While the title and the most prominent storylines (of which there are many) focus on the struggles of navigating a rapidly changing world, the film itself stays snuggly within the safe boundaries fans have come to expect. As a whole, watching the film is about as comfortable as tucking into a flaky scone and warm cup of Earl Gray on a rainy afternoon. But I daresay that is okay with me.
Some might criticize Downton Abbey: A New Era for playing it too safe and tying up every storyline with a perfectly starched bow, but it’s probably best to enjoy the movie for what it is: a film about loveable, flawed characters navigating a new age (all with beautiful costumes and settings to make any Anglophile drool). While it’s hardly a cutting-edge film, it does make for a pleasant afternoon escape. And after the stressful few years we have all endured, that may be just what we need. Steep a cup of tea and settle down for some charming British escapism.

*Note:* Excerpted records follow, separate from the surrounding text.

Simulation summary

monoclinic AuInI2 (space group C2/m) (+1% strain along the [100] axis, no transverse cell relaxation) was studied in hybrid DFT (HSE06), where its computed smallest valence-to-conduction band gap at the same k-point equals 2.031 eV, its E(ε) − E(0) equals 0.325 meV/atom and its uniaxial normal stress (compression negative) equals 0.244 GPa.

When Mg2Si (Fm-3m) is measured, the smallest direct gap is 2.1 eV (fluorite, Γ15 to Γ1 transition, from optical spectra). Within PBEsol+D3(BJ), cubic magnesium silicide (space group Fm-3m) (remark: doubtful: the gap is so narrow that the bands may be crossed or inverted) is found to have a computed smallest valence-to-conduction band gap at the same k-point of 2.085 eV.

tetragonal CuMgTeF (space group P4/nmm) was studied in HISS+SOC, where its computed smallest valence-to-conduction band gap at the same k-point equals 1.452 eV.

rhombohedral YNaSeTe (space group R3m) (at the lattice parameters of NaBiSeTe) was studied in hybrid DFT (HSE06), where its computed smallest valence-to-conduction band gap at the same k-point equals 3.179 eV.

Within SCAN, tetragonal In2LiNaSe4 (space group I-4) is found to have a computed smallest valence-to-conduction band gap at the same k-point of 1.957 eV.

Within PBE0-1/3, trigonal Hf2NaN3 (space group P-3m1) is found to have a computed smallest valence-to-conduction band gap at the same k-point of 5.151 eV.

rhombohedral ScIn3O6 (space group R-3) was studied in evGW0@r2SCAN, where its computed smallest valence-to-conduction band gap at the same k-point equals 3.702 eV.

Within DFT-PBEsol, trigonal Ag2SrSe2 (space group P-3m1) is found to have a computed smallest valence-to-conduction band gap at the same k-point of 0.408 eV.

In experiments on CuInS2 (tetragonal, I-42d) at ambient pressure, the band gap is 1.5 eV (direct). chalcopyrite CuInS2 (space group I-42d) (at 3 GPa) was studied in hybrid DFT (HSE06), where its computed smallest valence-to-conduction band gap at the same k-point equals 1.325 eV.

Within HSE12s, rhombohedral ZnCdMgS3 (space group R3m) (+2% strain along the [11-20] axis, no transverse cell relaxation) is found to have a computed smallest valence-to-conduction band gap at the same k-point of 2.897 eV.

Within HISS, trigonal Zn5HgMg2Se8 (space group P3m1) (at the lattice parameters of Mg2HgZn5S8) is found to have a computed smallest valence-to-conduction band gap at the same k-point of 2.353 eV.

orthorhombic Ba4SbCl5 (space group Immm) was studied in GW (G₀W₀@r2SCAN), where its computed smallest valence-to-conduction band gap at the same k-point equals 2.695 eV.

In experiments on unstrained GeO2 (hexagonal, quartz type, P3121), the band gap is 6.6 eV. Within M05, alpha-quartz germanium dioxide (+4.5% [1-100]/[11-20] shear strain) is found to have a computed smallest valence-to-conduction band gap at the same k-point of 6.545 eV.

trigonal AlBN2 (space group P3m1) (+6.75% [11-20]/[1-100] shear strain) was studied in WC, where its computed smallest valence-to-conduction band gap at the same k-point equals 4.639 eV.

Ge2S3 (space group R-3) (-2% uniaxial strain along [0001]) was studied in hybrid DFT (HSE06), where its computed smallest valence-to-conduction band gap at the same k-point equals 0.966 eV.

cubic KCsGeCl6 (space group F-43m) was studied in r2SCANh, where its computed smallest valence-to-conduction band gap at the same k-point equals 3.366 eV.

Within DFT-PBEsol, InAl3BiAs3 (space group Pm) (remark: doubtful: the gap is so narrow that the bands may be crossed or inverted) is found to have a computed smallest valence-to-conduction band gap at the same k-point of 0.088 eV.

rhombohedral aluminum monosulfide (space group R-3m) was studied in TASK, where its computed smallest valence-to-conduction band gap at the same k-point equals 3.340 eV.

cubic LiRb2Sb (space group F-43m) was studied in hybrid DFT (HSE06), where its computed smallest valence-to-conduction band gap at the same k-point equals 1.462 eV.

monoclinic AlGaIn2P3Sb (space group Cm) (biaxial ε∥ = -1%, (001) plane) was studied in optB88-vdW (remark: doubtful: the gap is so narrow that the bands may be crossed or inverted), where its computed smallest valence-to-conduction band gap at the same k-point equals 0.125 eV.

rhombohedral In4HgAs4Se (space group R3m) (at the lattice parameters of HgIn4As4S) was studied in hybrid DFT (HSE06), where its computed smallest valence-to-conduction band gap at the same k-point equals 0.387 eV.

rhombohedral Zn4Cd2S5Se (space group R3m) was studied in DFT (LDA), where its computed smallest valence-to-conduction band gap at the same k-point equals 1.031 eV.

In the lab, unstrained LiNbO3 (R3c) shows a smallest direct gap of 4.0 eV (single crystal, 298 K, direct transition). Within MGGAC, ferroelectric lithium niobate (space group R3c) (+2.4% [0001]/[1-100] shear strain) is found to have a computed smallest valence-to-conduction band gap at the same k-point of 4.126 eV.

trigonal Nb2SrBa3O9 (space group P-3m1) (biaxial ε∥ = -4.5%, (10-10) plane) was studied in r2SCAN+D3(BJ)+SOC, where its computed smallest valence-to-conduction band gap at the same k-point equals 3.354 eV.

tetragonal B4P2AsSb (space group P-4m2) was studied in DFT-PBEsol, where its computed smallest valence-to-conduction band gap at the same k-point equals 0.681 eV.

Mg2Al2Te4Se (space group P-3m1) (-1% uniaxial strain along [1-100]) was studied in HSE06+D3, where its computed smallest valence-to-conduction band gap at the same k-point equals 1.727 eV, its E(ε) − E(0) equals 0.610 meV/atom and its uniaxial normal stress (compression negative) equals -0.647 GPa.

Within DFT-PBEsol, rhombohedral BaNa4As2 (space group R-3m) is found to have a computed smallest valence-to-conduction band gap at the same k-point of 0.619 eV.

rhombohedral BiYMg2O6 (space group R3) was studied in hybrid DFT (HSE06), where its computed smallest valence-to-conduction band gap at the same k-point equals 3.509 eV.

Mg3ZnO4 (space group Cmmm) was studied in GLLB-SC, where its computed smallest valence-to-conduction band gap at the same k-point equals 6.138 eV.

Within DD-r2SCANH, monoclinic Sn2Be2P3As (space group C2) (biaxial ε∥ = +2.4%, (001) plane) is found to have a computed smallest valence-to-conduction band gap at the same k-point of 1.702 eV.

Measurements on unstrained MgGeO3 (Pbca) find an optical gap of 5.68 eV (polycrystal, 295 K, diffuse reflectance). Within DD-r2SCANH, MgGeO3 (space group Cmcm) (on the lattice of MgSiO3) is found to have a computed smallest valence-to-conduction band gap at the same k-point of 7.867 eV.

Within r2SCAN+D3(BJ), rhombohedral NbScMg2O6 (space group R3) is found to have a computed smallest valence-to-conduction band gap at the same k-point of 4.388 eV.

Sexuality: Several brief kisses are shared between married characters, a few storylines relate to extramarital affairs, and a veiled homosexual storyline (though nothing physical is ever shown).
Engage the Film
Thriving in a Changing World
A major theme throughout the franchise is the struggle to adapt to a changing world. This film is set in the late 1920s, and the world is evolving on several fronts. The “idle elite” is a dying breed, silent films are being supplanted by “talkies,” and the older generations are making way for the youngsters coming behind them. While the Crawleys and their downstairs staff must adapt or risk being left behind, that doesn’t mean the past can (or should) always stay in the past. The film does an excellent job of highlighting the tension between retaining what is worthwhile from earlier eras while still adapting to and thriving in the future.
Leaving a Legacy
As the older generation gives way to the new, many of the characters find themselves dwelling on the legacy they are leaving behind. It’s a good reminder even to those of us who are still in the legacy-building years of our life to reflect on what matters and what investments we are making now that will outlast us.